I'm not an atheist, but I have been re-formulating my views on religion, God, prayer, and my Catholic upbringing. Actually, "re-formulating" makes it sound like I have a predisposed plan and that I'm fomenting an elixir to swallow that will instantly alter the religious landscape for me. In reality, I haven't a clue as to how to organize my views on all of those topics. I can't for the life of me figure out, within the simplistic construct of my feeble brain, how a divine entity profits from our supplications. And I thought LeBron James' ego was massive. Like that conversation with my father so many years ago, I simply don't get it.
I admire Christopher Hitchens. Not necessarily because of his atheism, but because he continues, at least for the time being, to believe what he believes, even in the face of massive adversity. Would I do the same? Is it easy for me to hypothesize and snicker about the existence of the Divine as presented to me by Holy Mother Church while I'm relatively healthy, as opposed to a situation where I might discover I have an inoperable illness? Would I immediately lapse into a litany of ceaseless "Our Father's" and "Hail Mary's"? And would they be heard?

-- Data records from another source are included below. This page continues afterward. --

Simulation summary

When the gas-phase reaction Zn(iPr)Cl → ZnHCl + propene is calculated with PBE0-D3(BJ), the magnitude of the transition state's imaginary frequency is 899 cm-1, the C-H distance in the transition state (breaking bond) is 1.652 Å, the Zn-C distance in the transition state (breaking bond) is 2.061 Å and the Zn-H distance in the transition state (forming bond) is 1.671 Å. We ran r²SCAN on A15 Nb3Os (space group Pm-3n) and found that its lattice constant a is 5.147 Å. In experiments on Nb3Os (Pm-3n), a = 5.131 Å (A15). We ran r2SCAN on HSE06 geometries on a missing titanium atom (v(Ti)) in tetragonal SrTiO3 (space group I4/mcm, #140) (charge -3, spin 1/2, about C1 symmetry, nucleus: O with 2 Ti at 1.90 to 2.06 Å and 3 Sr at 2.68 to 2.83 Å, 5.12 Å from the atom with the most spin) (remark: this charge is never the stable one; some of the distortion may be the host's own) and found that its quadrupole coupling eQVzz/h of ¹⁷O is -0.87 MHz and its net spin on the atom (in its Voronoi cell) is 0.027 electrons. When an intermediate in the oxidative addition reaction Mo(CO)5 + SiH4 → MoH(SiH3)(CO)5 in the gas phase (singlet state, after bond formation but before bond cleavage) is calculated with r2SCAN-D4//ωB97X-D3(BJ) (remark: not checked against measurements), the enthalpy at 298 K relative to the separated reactants is -73.7 kJ/mol. When La3Ni3Zn (space group Cmcm, #63) (r²SCAN geometry, a < b < c setting) is calculated with LAK, the ballistic conductance per area (across the (111) plane) is 0.419 ×10¹⁵ S/m². When the initial uptake of (1-ethyl-1,4-cyclohexadiene)(ethylbenzene)ruthenium with no inhibitor on bare TiN(100) against amorphous SiO2 terminated by 4.1 OH per nm² (precursor pressure of 10 Pa) is calculated with transition-state theory on optB88-vdW//r2SCAN+rVV10 (no better than guessing on published processes) (remark: r2SCAN+rVV10 missed its lab check on sticking probabilities; first steps on ideal surfaces, not a film's selectivity; one patch of a glass that a learned potential made; the limits are for a further step that takes 1 s or no time; the reference surface relaxed to a lower form; the slab has a lower form; this approach missed its lab check on selectivity; uptake on SiO2 is rough; uptake on TiN(100) may be too low), the lower limit of log10 of the uptake rate on TiN(100) over that on SiO2 (150 °C) is -4.9, the lower limit of log10 of the uptake rate on TiN(100) over that on SiO2 (250 °C) is -5.7, the lower limit of log10 of the uptake rate on TiN(100) over that on SiO2 (350 °C) is -5.6, the upper limit of log10 of the uptake rate on TiN(100) over that on SiO2 (150 °C) is 0.9, the upper limit of log10 of the uptake rate on TiN(100) over that on SiO2 (250 °C) is -1.1 and the upper limit of log10 of the uptake rate on TiN(100) over that on SiO2 (350 °C) is 0.3. When In-doped wurtzite GaN with In on 16.7% of cation sites (film orientation (0001), -2% biaxial strain, Ga40In8N48 simulation cell, one quasi-random structure) is calculated with HSE06 on r2SCAN+rVV10 geometries (remark: this method missed its lab check), the calculated band gap (counting any defect levels) is 2.68 eV. We ran HSE06 on r2SCAN geometries on Sb-doped Ge (Fd-3m, 3.4×10²⁰ cm⁻³, 0.781 at.% substitutional Sb) (neutral dopants in a periodic supercell, undoped r2SCAN lattice parameters, without SOC, CBM taken at L) (remark: not checked against measurements) and found that its shift of the valence band edge on doping (aligned at the host's cores) is -0.030 eV, its spectral weight kept by the valence band edge is 100 %, its share of the valence band edge on Sb is 1.0 %, its shift of the conduction band edge on doping (aligned at the host's cores) is -0.045 eV, its spectral weight kept by the conduction band edge is 99 % and its share of the conduction band edge on Sb is 1.6 %. When one He atom in Al3O3N with an amorphous structure (lowest-energy interstitial site of one cell, centre 2.26 Å from the nearest pristine host atom, shortest contact with the host He···O 2.33 Å) is calculated with PBE0-D3(BJ) on r2SCAN+rVV10 geometries (remark: not checked against measurements; a learned potential made the glass), the solution energy (from the free gas, negative if bound) is 0.45 eV. We ran HSE06 on r2SCAN geometries on an O atom (bonded to 2 In and 2 Zn; to 1 In and 2 Zn without the defect; 2.80 Å from the defect) at interstitial H (charge -1; as H on metal; nearest metals In at 1.8 Å, Zn at 2.2 Å, Zn at 2.5 Å, Zn at 3.2 Å and In at 3.3 Å) in amorphous In-Ga-Zn oxide (In:Ga:Zn = 5:1:6) (remark: such values missed their lab check; a learned potential made the glass; usually not the lowest form at this charge) and found that its quadrupole coupling C_Q of ¹⁷O is 2.98 MHz. When the reaction HfI4 → HfI3* + I* on bare Pt(111) (1.07 nm² cell) is calculated with optB88-vdW//r2SCAN+rVV10 (remark: not checked against measurements; its electronic state is in doubt), the reaction energy (from the separated reactants to the adsorbed products, with the surface annealed) is -3.88 eV. When the polar dissociation of an isolated OsOF4 molecule to OsF4⁻ and O⁺ by electron impact is calculated with r2SCAN-D4//ωB97X-D3(BJ) (remark: not checked against measurements), the thermochemical threshold energy at 0 K is 15.06 eV. When the removal of one surface atom as AuBr(g) on Br-covered Au(100) at a coverage of 17.8 Br atoms/nm², starting from the clean surface (in-plane supercell area: 1.34 nm2) is calculated with rev-vdW-DF2//r2SCAN+rVV10 (remark: not checked against measurements; a rebuilt layer, which a real surface needn't reach; an upper bound), the removal energy (at the easiest site found, with any ligands taken from the surface) is 1.72 eV. When layered hexagonal AlN (layers constrained to be planar) with 16.7% of the cations replaced by B atoms that fill adjacent basal planes one after another (unstrained Al40B8N48 supercell) is calculated with r2SCAN+rVV10, the effective coordination number of Al is 3.9, the mean bond length of Al is 1.882 Å, the effective coordination number of B is 3.2, the mean bond length of B is 1.554 Å, the effective coordination number of N is 3.5 and the mean bond length of N is 1.796 Å. We ran optB86b-vdW on single-layer MoS2 encapsulated by one WS2 layer on each side in an AbA BaB AbA sequence (sites labeled bottom to top, uppercase for anions and lowercase for cations, strained to the same lattice parameter) (remark: not checked against measurements) and found that its spacing between the facing atomic planes of layers 1 and 2 (from the bottom) is 3.068 Å and its spacing between the facing atomic planes of layers 2 and 3 (from the bottom) is 3.068 Å. When the reaction Al(Me-amd)* → Al* + Me-amd* on Al/Ni-terminated NiAl(110) (Me-amd: N,N'-dimethylacetamidinate) is calculated with r2SCAN+rVV10//rev-vdW-DF2 (remark: the same calculation in rev-vdW-DF2 missed its lab check; the saddle has no imaginary mode on a rigid slab; DFT didn't follow the whole path), the activation barrier from the adsorbed reactant is 1.43 eV. We ran RPBE + transition-state theory with a kT/h prefactor on a regular Al-O bond near the interface of Al2O3 on GaN(0001) (1.6 Å into the amorphous Al2O3 from interface 1, the Ga face, (0001), of GaN against Al2O3, total charge 0, reaction: among the atoms of Al-O + H2, a step that breaks Ga-O, O-Al and H-H and forms Ga-H and O-H) (remark: one path at one site in one model; a more direct path may be much lower; not checked against measurements) and found that its log10 of the zero-point-corrected forward rate per second (at 125 °C) is 2.0, its log10 of the zero-point-corrected forward rate per second (at 400 °C) is 6.7, its log10 of the zero-point-corrected reverse rate per second (at 125 °C) is 9.7 and its log10 of the zero-point-corrected reverse rate per second (at 400 °C) is 11.2. We ran a collision-limit estimate on ωB97M-V//PBE0-D3(BJ) on the gas-phase reaction CoCl2(C2H4) → CoCl2 + C2H4 (remark: not checked against measurements) and found that its log10 of an upper bound on the high-pressure rate constant in s⁻¹ (200 °C) is 11.2, its log10 of an upper bound on the high-pressure rate constant in s⁻¹ (300 °C) is 12.0 and its log10 of an upper bound on the high-pressure rate constant in s⁻¹ (400 °C) is 12.6. When the etch step (*N)2(*NH)SiH + HF(g) → (*N)2SiHF···*NH2 (HF adding across the Si-N back bond (to *NH)) on NH2/NH-terminated β-Si3N4(0001) (6.0 NH2/nm², 6.0 NH/nm²) (lateral cell size: 1.50 nm²) is calculated with transition-state theory on RPBE//r2SCAN+rVV10 (remark: r2SCAN+rVV10 missed its lab check on barriers; a higher saddle may lie on the way), the log10 of the rate of crossing the barrier in s⁻¹ (from the gas at 1 Torr, per free site, 250 °C) is -5.6, the log10 of the rate of crossing the barrier in s⁻¹ (from the gas at 1 Torr, per free site, 600 °C) is -2.4, the log10 of the rate constant of crossing the barrier in s⁻¹ (from the adsorbed state, 25 °C) is -9.4, the log10 of the rate constant of crossing the barrier in s⁻¹ (from the adsorbed state, 250 °C) is 0.0 and the log10 of the rate constant of crossing the barrier in s⁻¹ (from the adsorbed state, 600 °C) is 4.9. We ran optB88-vdW//r2SCAN+rVV10 on the reaction O-H* + benzaldehyde → O-(benzaldehyde·H)* on methyl-functionalized amorphous SiO2 (model of SiOCH) with 2.8 Si-CH3/nm² and 1.4 OH/nm² (1.45 nm² periodic slab model) (remark: r2SCAN+rVV10 missed its lab check on barriers; a lower, reacted state exists; one patch of a glass that a learned potential made; the slab may have a lower form) and found that its activation barrier (from the adsorbed state) is 1.47 eV. When GaAs (F-43m) with Si on 1.56% of the Ga sites (3.4×10²⁰ cm⁻³) (periodic array of neutral dopants, at the undoped r2SCAN lattice, no spin-orbit coupling) is calculated with r²SCAN (remark: not checked against measurements), the band velocity relative to the undoped band's (corrected for the array's band folding, at the Fermi surface) is 0.97, the spectral weight kept by the unfolded band (at the Fermi surface) is 97 %, the share of the band on Si (at the Fermi surface) is 5.1 % and the share of the band on the replaced atom before doping (at the Fermi surface) is 0.9 %. When a C atom (in a molecule with no bond to the surface; bonded to H, 2 C and Ru; one of 8 alike) of intact adsorbed Ru(EtCp)2 on amorphous InGaZnO4 with 6.9 OH per nm² (coverage 0.86 per nm²) is calculated with PBEsol ΔSCF on r2SCAN+rVV10 geometries (remark: its lab check passed, but had no case like this; one small patch, and a learned potential made the glass; the surface is metastable, as it has a lower form), the core-level C 1s binding energy (from the vacuum level of the adsorbate-free surface, calibrated to one measured line) is 289.29 eV. We ran RPBE//r2SCAN+rVV10 on the reaction MoCp2H2 → MoH(C5H5)2* + H* (MoCp2H2 = bis(cyclopentadienyl)dihydridomolybdenum) on bare Ru(0001) (1.01 nm² cell) (remark: r2SCAN+rVV10 missed its lab check on barriers; a higher saddle may lie on the way; a lower path may exist; a structure isn't fully relaxed) and found that its transition-state energy (relative to the separated reactants) is -0.01 eV. We ran r2SCAN on r2SCAN+rVV10 geometries on 2H-MoSe2 (space group P63/mmc) with As replacing 2.08% of the Se atoms (6.7×10²⁰ cm⁻³) (periodically doped bulk layered solid, neutral dopants, cell held at the pristine r2SCAN+rVV10 size and shape, no spin-orbit interaction) (remark: not checked against measurements; the sampled k-points may miss some valleys) and found that its Fermi level below the valence band edge is 0.262 eV and its Fermi level below the conduction band edge is 1.206 eV. We ran RPBE on r2SCAN+rVV10 geometries on isolated Ru atom on defective free-standing ML 1T-TiS2 (one V_S, upper S sublayer) (remark: the same calculation in r2SCAN+rVV10 missed its lab check) and found that its energy relative to the free atom (at the transition state for passing through) is -2.92 eV and its energy relative to an adatom on the pristine sheet (at the transition state for passing through) is 1.49 eV. When polar orthorhombic (Pca21) HfO2 with Ba on 3.12% of the cation sites and compensating vacancies on 1.56% of the O sites ((001) film at -3% biaxial strain, one quasi-random Hf31BaO63 cell, uniform polarization reversal with the polar and spacer layers swapping roles) is calculated with r²SCAN (remark: the same calculation in r2SCAN+rVV10 missed its lab check; real films switch at far lower fields), the intrinsic coercive field from the path's steepest slope (forward) is 18.6 MV/cm and the intrinsic coercive field from the path's steepest slope (backward) is 15.7 MV/cm. When an isolated slab with 6 metal-atom layers built from bulk antipolar Pbca HfO2 in the (100) orientation (clean slab, indexed to a 10.0 × 5.2 × 5.0 Å bulk cell) is calculated with r2SCAN+rVV10 (remark: not checked against measurements), the effective coordination number in cation layer 1 (counted from the surface, mean of both faces) is 5.4, the effective coordination number in cation layer 2 (counted from the surface, mean of both faces) is 6.8 and the effective coordination number in cation layer 3 (counted from the surface, mean of both faces) is 6.9. We ran ωB97M-V/C-PCM//B3LYP-D4 on the solution-phase reaction Si(OH)3(CH2CH3) + H2O → CH3(CH3) + Si(OH)4 (solvent: water) (solutes in molecular (undissociated) form, 1 M in pure water, implicit solvation only) (remark: checked against only a few measurements) and found that its Gibbs energy of reaction at 25 °C is -113.2 kJ/mol. When V_O near the a-SiO2/β-Ga2O3(-201) interface (1.0 Å into the β-Ga2O3 from interface 1, total charge 0, reaction: the O vacancy + H2 → 2 H on its cations) is calculated with RPBE + transition-state theory with a kT/h prefactor (remark: one path at one site in one model; not checked against measurements), the log10 of the zero-point-corrected forward rate per second (at 125 °C) is -9.6, the log10 of the zero-point-corrected forward rate per second (at 400 °C) is -0.2, the log10 of the zero-point-corrected reverse rate per second (at 125 °C) is -5.2 and the log10 of the zero-point-corrected reverse rate per second (at 400 °C) is 2.4. When Si on Al's site next to a vacancy of Al in alpha-Al2O3 (space group R-3c) (charge +1, spin 3/2, about C3 symmetry, nucleus: O with 3 Al at 1.87 to 1.94 Å, with the most spin, mean of 3 alike) is calculated with r2SCAN on HSE06 geometries (remark: the ground state is unsure; in a test radical the isotropic part was over 25% off the all-electron value), the isotropic ¹⁷O hyperfine coupling a is -30.4 MHz and the axial ¹⁷O hyperfine coupling b (A∥ = a + 2b) is -37.8 MHz. When a rearranged form of hydroxylated hexagonal La2O3(0001), with OH, after adsorbing 0.8 HF per nm² (1.20 nm² cell) is calculated with r2SCAN+rVV10 (remark: a rebuilt layer, which a real surface needn't reach; from a provisional projection), the mean F-La ICOHP (added F bonded to 4 La, with at least one of those over 0.6 Å above it) is -2.08 eV and the mean F-La bond order ICOBI (added F bonded to 4 La, with at least one of those over 0.6 Å above it) is 0.23. When the reaction Ta-N + H2O → Ta-OH + H-N of one molecule with one Ta-N bond in Ta3N5 with an amorphous structure (lowest identified by screening such bonds) is calculated with PBE0-D3(BJ) on r2SCAN+rVV10 geometries (remark: barely checked against measurements; a learned potential made the glass; probably about 0.2 eV too low, to judge by coupled cluster on molecules; the search is unsure in glasses with a metal; the molecule may have easier ways to react; the attacked bond doesn't fully break), the transition-state energy (relative to the free gas and the empty glass) is -0.38 eV.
Calculated properties

Calculations on copper(II) tantalate (CuTa2O6) [Imm2, orthorhombic] with HSE yield a V/N of 12 A^3/atom.

Calculations on CaScTaIr2 [I-4m2] with PET-MAD-S 1.6 (machine-learned potential) yield a V/N of 21 A^3/atom.

With SevenNet-0 (machine-learned potential), we obtain for Sc2YSb3 [I4/mmm, tetragonal] a V/N of 28 A^3/atom.

With r²SCAN, we obtain for AgLa2As [Cmcm, orthorhombic] a V/N of 30 A^3/atom.

With r²SCAN, we obtain for YAsSe [Pnma, orthorhombic] a V/N of 22 A^3/atom.

Calculations on Mg4In4Sn [I4/mmm] with MACE-MPA-0 (machine-learned potential) yield a V/N of 24 A^3/atom.

Calculations on ScMn2Al5 [I4/mmm] with PET-OMat-S (machine-learned potential) yield a V/N of 15 A^3/atom.

With GGA-PBEsol, we obtain for Cd2Be3MgSe6 [P1, triclinic] a V/N of 22 A^3/atom.

With PET-OMat-S (machine-learned potential), we obtain for Co2PdSi2 [P4/mbm] a V/N of 12 A^3/atom.

With r²SCAN, we obtain for CoHfGe2 [P4/nmm, tetragonal] a V/N of 16 A^3/atom.

With GGA-PBEsol, we obtain for HfZr2TiS2O6 [C2] a V/N of 16 A^3/atom.

With SevenNet-l3i5 (machine-learned potential), we obtain for Mn2NbTa3 [P4/mmm, tetragonal] a V/N of 16 A^3/atom.

With HSE, we obtain for GaInAs2 [Pmc21] a V/N of 26 A^3/atom.

With GGA-PBEsol, we obtain for Nb4Sn3 [I4/mmm] a V/N of 19 A^3/atom.

With r²SCAN, we obtain for Sn2Pb2SSe3 [C2/m, monoclinic] a V/N of 28 A^3/atom.

With r²SCAN+D3(BJ), we obtain for Bi2ZnO6 [P-31m, trigonal] a V/N of 13 A^3/atom.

rearrangement of the glass; without the cell's charged background, about 0.2 eV higher per unit of positive charge; with the core hole its sign may differ & initial-state ΔBE(O 1s) vs. the O mean in the defect-free film -0.06 eV; initial-state contribution to the O 1s binding energy shift, referenced to the same atom with no defect present 0.01 eV \\
amorphous indium zinc oxide with an atomic In:Zn ratio of 1:1 & O atom (bonded to 3 In and 1 Zn; 2.74 Å from the defect) at interstitial H (charge +1; as a hydroxyl; nearest metals Zn at 2.2 Å, Zn at 2.4 Å, Zn at 2.5 Å, In at 2.6 Å and In at 2.7 Å) & r²SCAN & not checked against measurements; a learned potential made the glass; includes a lasting rearrangement of the glass; without the cell's charged background, about 0.2 eV higher per unit of positive charge; with the core hole its sign may differ & initial-state ΔBE(O 1s) vs. the O mean in the defect-free film 0.45 eV; initial-state contribution to the O 1s binding energy shift, referenced to the same atom with no defect present 0.04 eV \\
a-HfO₂-coated a-In₃GaZn₂O₈ & model's only O atom bonded to two Hf, one In and one Zn in the amorphous In3GaZn2O8 in a stack & PBEsol on HSE06 geometries & atoms' shifts narrowly missed their lab check; one small model of the interface & O 1s binding energy shift in the initial-state approximation, relative to the average binding energy in the interior of the amorphous In₃GaZn₂O₈ 0.00 eV \\
amorphous In-Ga-Zn oxide (In:Ga:Zn = 2:3:1) & O atom (bonded to 3 In; 3.28 Å from the defect) at an O vacancy holding one H (charge +1; as H on metal; the missing O was bonded to 1 In and 2 Ga; nearest metals Ga at 1.7 Å, In at 2.0 Å, Ga at 2.8 Å, Ga at 2.9 Å and Ga at 3.3 Å) 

## the gas-phase ion-pair formation e⁻ + Sc(SH) → Sc⁺ + SH⁻ + e⁻
B2GP-PLYP-D3(BJ)//ωB97X-D3(BJ) results
remark: not checked against measurements; a ground state's spin is unsure
thermochemical threshold energy at 0 K: 7.45 eV

## acid hydrolysis of the Si–C bond in the SiCN cluster model Si(NH2)3-CH2SiH3 by aqueous H3O⁺, microsolvated by 3 extra waters, 1 mol/L etchant, associative route
B3LYP-D4/C-PCM results
remark: this method missed its lab check; probably overstates the barrier, as another protonated group would leave first
Gibbs energy rise at 25 °C (between the two points that set ωB97M-V's barrier): 141.0 kJ/mol

## C segregated at the Σ7 (321)[-111] symmetric tilt grain boundary in fcc Cu, 1 solute atom per 0.96 nm²
r2SCAN results
remark: not checked against measurements
free-surface segregation energy from an interstitial site in bulk Cu (negative if bound) (solute at its most stable site on either fracture surface): -0.74 eV

## rutile GeO2 (P42/mnm), vacancy of Ge, charge -2, spin 1, about Ci symmetry, nucleus: O with 2 Ge at 1.90 Å, with the most spin, mean of 2 alike
HSE06 results
isotropic ¹⁷O hyperfine coupling a: -28.1 MHz
axial ¹⁷O hyperfine coupling b (A∥ = a + 2b): -66.4 MHz
net spin on the atom (in its Voronoi cell): 0.880 electrons
net s spin on the atom (in its PAW sphere): 0.014 electrons
net p spin on the atom (in its PAW sphere): 0.710 electrons

## adsorbed Ti(HBr)NBr2 on N/Ti-terminated TiN(100)
rev-vdW-DF2 results
remark: this method missed its lab check; a bond is so stretched that an adsorbate may be little more than its pieces; some starts fell apart, so it may be short-lived
formation energy (against Ti(s), HBr(g), NH3(g) and H2(g)): -5.18 eV

## excess hydrogen atom in a-MoN, energetically most favourable site in one cell, with molybdenum neighbours 1.84, 1.94 and 2.24 Å away, ZPVE omitted
RPBE on rescaled r²SCAN geometries results
remark: not checked against measurements; a learned potential made the glass
solution energy at the most stable site (per atom, from H2 gas): -0.07 eV

## intact N2 molecule in the interstitial space of amorphous In–Ga–Zn oxide (In/Ga/Zn = 4/2/3), E_F at the CBM, relative to N2 gas
DD-PBE0 results
remark: a learned potential made the glass; not checked against measurements; without dispersion
standard deviation over sites beside voids of the formation energy (charge 0): 0.40 eV

## Al-doped 3C-SiC (F-43m, 7.6×10²⁰ cm⁻³, 1.56% of C sites substituted), periodic charge-neutral doping, pristine r2SCAN lattice constants, SOC not included
LAK on r²SCAN geometries results
remark: not checked against measurements
calculated mean energy of the lowest minority-spin impurity band in the gap (above the valence band edge): 1.22 eV
calculated bottom of the lowest minority-spin impurity band in the gap (above the valence band edge): 1.07 eV
calculated top of the lowest minority-spin impurity band in the gap (above the valence band edge): 1.65 eV
filling of the lowest minority-spin impurity band in the gap: 96 %
share on Al of the lowest minority-spin impurity band in the gap: 21 %
share on Al's neighbors of the lowest minority-spin impurity band in the gap: 33 %

## gas-phase reaction ZrCl2(NH2)2 → ZrCl2(NH2) + NH2
PBE0-D3(BJ) results
remark: not checked against measurements
bond dissociation enthalpy at 298 K: 403.8 kJ/mol
reaction entropy at 298 K and 1 bar: 153 J/(mol K)

## *CH2CCHCCH → *CH2CCHCC + *H on the Al/Ni-terminated NiAl(110) facet
RPBE//rev-vdW-DF2 results
remark: not checked against measurements
reaction energy (each species adsorbed separately): 0.28 eV

## uncovered (0001) face of alpha-phase Al2O3, reaction H2 → H* + H* (dissociative adsorption), A = 1.37 nm² per surface cell
RPBE//r²SCAN+rVV10 results
remark: not checked against measurements
adsorption energy before reaction (negative if bound): -0.04 eV
reaction energy (from the separated reactants to the product): -0.31 eV

## CO adlayer on the Si-terminated CoSi2 (111) facet, in-plane cell area 1.12 nm²
optB88-vdW//rev-vdW-DF2 results
remark: not checked against measurements; the surface itself rearranges; at best metastable in rev-vdW-DF2; a forced packing, past saturation
mean adsorption energy per adsorbate (negative if bound) (14.3 per nm²): -0.44 eV

## native oxide of molybdenum, modeled as amorphous MoO3 with 4.1 OH per nm², reaction [C6H5N]H* + MoO2Cl2 → [C6H5N]MoO2Cl* + HCl at a full inhibitor layer of aniline (bound by aniline + OH* → C6H6N* + H2O; 2.7 per nm²), less one molecule per cell,, A = 1.46 nm² per cell
r²SCAN+rVV10 results
remark: not checked against measurements; a structure isn't fully relaxed; from a constrained structure, not a true saddle; one patch of a glass that a learned potential made
transition-state energy (relative to the separated reactants): 0.52 eV
activation barrier (from the adsorbed state): 1.61 eV

## gas-phase dissociation AlHMeCl → AlHCl + CH3
r²SCAN-D4//ωB97X-D3(BJ) results
remark: not checked against measurements
bond dissociation energy at 0 K: 3.25 eV

## the gas-phase dissociative ionization e⁻ + SiCl(SH) → SiCl⁺ + SH + 2 e⁻
r²SCAN-D4//ωB97X-D3(BJ) results
remark: not checked against measurements
thermochemical threshold energy at 0 K: 11.09 eV

## antipolar orthorhombic (Pbca) HfO2 with Gd on 12.5% of the cation sites and Nb on 12.5% of the cation sites, stress-free, one quasi-random Hf24Gd4Nb4O64 cell
r²SCAN+rVV10 results
effective coordination number of O: 3.3
mean bond length of O: 2.131 Å

## C2H2(a) → 2 CH(a) over Mo(321)
harmonic transition-state theory on optB88-vdW//rev-vdW-DF2 results
remark: the same calculation in rev-vdW-DF2 missed its lab check on barriers
log10 of the forward rate constant in s⁻¹ (200 °C): 0.2
log10 of the forward rate constant in s⁻¹ (300 °C): 2.5
log10 of the forward rate constant in s⁻¹ (400 °C): 4.2
log10 of the backward rate constant in s⁻¹ (300 °C, per site at unit coverages): 2.6
log10 of the reaction probability per collision from the gas (300 °C): 0.0

## wurtzite AlN (P63mc), vacancy on N's site, charge +3, no free-carrier scattering, 1e20 defects/cm³, 300 K, relaxation-time approximation
PBEsol (partly with r²SCAN force constants) + T-matrix and Boltzmann transport results
remark: the same calculation in r2SCAN missed its lab check on dopants that give free carriers; the defect's scattering is probably a little low; a lower structure may have been missed; this charge state may not be the stable one
phonon frequency (below which 50% of the heat is carried): 3.1 THz
phonon mean free path (below which 50% of the heat is carried): 440 nm

## rutile-type TiO2(110) slab with 7.8 HCl per nm² adsorbed on its originally bare surface, surface area of 1.15 nm² per cell
r²SCAN+rVV10 results
remark: a rebuilt layer, which a real surface needn't reach; sensitive to the slab's thickness
mean Bader charge (added H bonded to 1 O): 0.64 e
mean H-O bond length (added H bonded to 1 O): 0.994 Å

## interstitial O in amorphous In-Ga oxide (In:Ga = 3:1), at a site where it rests at charge 0 as a peroxide ion, with O bonded to Ga at 2.04 Å, In at 2.14 Å, and O bonded to In at 2.16 Å, In at 2.32 Å, In at 2.40 Å, Fermi level at the conduction band minimum, against ½O2
HISS results
remark: a learned potential made the glass; not checked against measurements, and a related check on crystals missed; one site in one model
formation energy (charge 0): 0.84 eV
formation energy (charge -2): -0.95 eV

## 4H-carborundum, Ti_{i} defect, net magnetization 0 μB (q = +4), 1 μB (q = +3)
r2SCAN results
remark: an unsure charge correction; one charge would lose its carrier to a band
mass-weighted displacement ΔQ between the charge states (+4/+3): 1.08 amu^½ Å
largest displacement of an atom between the charge states (+4/+3): 0.11 Å

## MoSi2 (C11b), (112)[1-10] symmetric tilt GB, Ti on Mo site, replacing Mo at the most compressed boundary site, coverage of one solute atom per 0.82 nm²
r2SCAN results
remark: not checked against measurements
segregation energy from a substitutional site in bulk MoSi2 (negative if bound): -0.20 eV

## dipolar dissociation (DD) channel e + AlH2(CF3) → H⁻ + [AlH(CF3)]⁺ + e (gas phase, rearranged cation)
PBE0-D3(BJ)//ωB97X-D3(BJ) results
remark: not checked against measurements
thermochemical threshold energy at 0 K: 9.17 eV

## N on O's site in amorphous In-Ga-Zn oxide (In:Ga:Zn = 2:1:2), at an O site originally bonded to Zn at 2.01 Å, In at 2.08 Å, In at 2.19 Å, In at 2.24 Å
HSE06 (relaxed in HSE06) results
remark: a learned potential made the glass; not checked against measurements, and a related check on crystals missed; the RPA puts such levels lower in energy; one site in one model
transition level below conduction band (+1/-1): 0.69 eV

Some would say that maybe the answers lie within the framework of another church, or another religion. Maybe so, but I doubt it. Fear has ruled my belief structure for a long time, and I know that I'm in no mood for a denomination that will instigate more of it. In the meantime, I'll keep searching. I'm also going to look for a case of Carling Black Label. Maybe it's also time to have another chat with Dad.